▶ REQUIREMENT: According to the page on the rsyntax R package, which function converts a data.frame to the token format that rsyntax requires?

▶ SOURCE TEXT:
R functions for working with syntactic structure coded as token lists (e.g. CONLL format)
You can install from CRAN:
install.packages('rsyntax')
Or install the development version from github:
library(devtools)
install_github("vanatteveldt/rsyntax")
For a detailed explanation please see this working paper. For a quick and dirty demo, keep on reading.
First, we’ll need to parse some data. In the working paper we use the spacyr package (for the spaCy parser), but this requires running Python. Another option that does run in native R is the udpipe package (for the UDPipe parser). The following code automatically downloads the English model and applies it to parse the given text.
library(udpipe)
tokens = udpipe('Mary Jane loves John Smith, and Mary is loved by John', 'english')
rsyntax requires the tokens to be in a certain format. The as_tokenindex() function converts a data.frame to this format. For popular parsers in R (spacyr and udpipe) the correct column name specifications are known, so the following is sufficient.
library(rsyntax)
tokens = as_tokenindex(tokens)
To query a dependency tree, it is important to have a good understanding of what these trees look like, and how this tree data is represented in a data.frame format. To facilitate this understanding, the plot_tree function visualizes the dependency tree, together with a given selection of columns from the data (see working paper for why this is possible for most types of dependency trees).
plot_tree(tokens, token, lemma, upos)
Note that this function only prints one sentence a time, so if the sentence is not specified it uses the first sentence in the data.
The main functionality of rsyntax is that you can query the dependency
tree. While there are several query languages for networks, these are
quite complicated and not specialized for querying dependency trees. We
therefore developed a new query format that is (supposed to be) easy to
understand if you undestand R data.frames. The first step is to create
the query using the tquery
function.
Firstly, you can provide lookup values for selecting rows from the data.frame. For example, the following query would find all rows where the upos value is either “VERB” or “PROPN”:
tquery(upos = c("VERB", "PROPN"))
To query the edges of a dependency tree, you can perform another row lookup for the parents or children of the results of this query, by nesting the parents() and children() functions. The following query says: for all tokens (i.e. rows) where upos has the value “VERB”, find the ones that have a child for which the relation column has the value “nsubj”.

▶ RAW DATA:
| Crystal | Symmetry | System | Functional | Remark | Result |
|---|---|---|---|---|---|
| CaIn5O8 | F-43m | - | r2SCAN | - | closest In–O contact distance 2.18 Å; closest Ca–O contact distance 2.24 Å |
| barylite-1O (BaBe2Si2O7) | - | substitutional nickel on the beryllium site | HSE06 | - | (+/0) CTL above the VBM 1.67 eV; (+/0) CTL below the CBM 5.97 eV; (0/-) CTL above the VBM 5.14 eV; (0/-) CTL below the CBM 2.50 eV; (-/2-) CTL above the VBM 6.34 eV; (-/2-) CTL below the CBM 1.30 eV |
| TiP2O6F2 | P-3 | - | r²SCAN+rVV10 | - | ΔHf -2.8 eV per atom |
| Mo0.75W0.25Se2 | No. 194 | statistically disordered mixed crystal | HSE06 | - | calculated band gap including spin-orbit coupling 1.40 eV; calculated direct gap Eg^dir 1.84 eV; calculated band-gap bowing 0.01 eV |
| Cd0.75Mg0.25GeAs2 | No. 122 | statistically disordered mixed crystal | r²SCAN+rVV10 | - | volume 25 Å³/atom |
| C6H3B3F9K3 | P-1 | (011) surface, ending in F over F, half a plane of K, BF, H and F, from the bulk band edges | r²SCAN+rVV10 | - | E_vac − E_CBM 1.9 eV |
| Ca2Ge3O8 | No. 12 | - | r²SCAN with HSE06 band edges | - | Fermi-level limit for hole doping measured upward from the top of the valence band 1.05 eV; n-type doping limit below the CBM 0.28 eV |
| CsAgO | No. 139 | substitutional carbon on the oxygen site | HSE06 | - | (2+/+) CTL above the VBM 0.50 eV; (2+/+) CTL below the CBM 2.25 eV; (+/0) CTL above the VBM 1.86 eV; (+/0) CTL below the CBM 0.89 eV; (0/-) CTL above the VBM 2.51 eV; (0/-) CTL below the CBM 0.23 eV |
| Ba19In9N9 | C2/m | (11-1) surface, ending in Ba over BaIn, Ba and In | r²SCAN+rVV10 | - | surface energy σ 0.5 J/m2 |
| Ba2LaTi3O9 | No. 65 | - | r²SCAN+U | - | net spin moment 0.1 μ_B/atom |
| AlV3O9 | No. 15 | substitutional manganese on the vanadium site, site 4e at 0 0.49 0.25 | r²SCAN with HSE06 band edges | further charges may be stable | no. of unpaired e⁻ (charge +2) 0.00; no. of unpaired e⁻ (charge +1) 1; no. of unpaired e⁻ (charge 0) 2; no. of unpaired e⁻ (charge -1) 3 |
| Cd2SnSiAs4 | No. 82 | substitutional phosphorus on the silicon site | r²SCAN+rVV10 with HSE06 band edges | - | (+/0) CTL above the VBM 0.91 eV; (+/0) CTL below the CBM 0.00 eV |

▶ SOLVED EXERCISE: The as_tokenindex() function.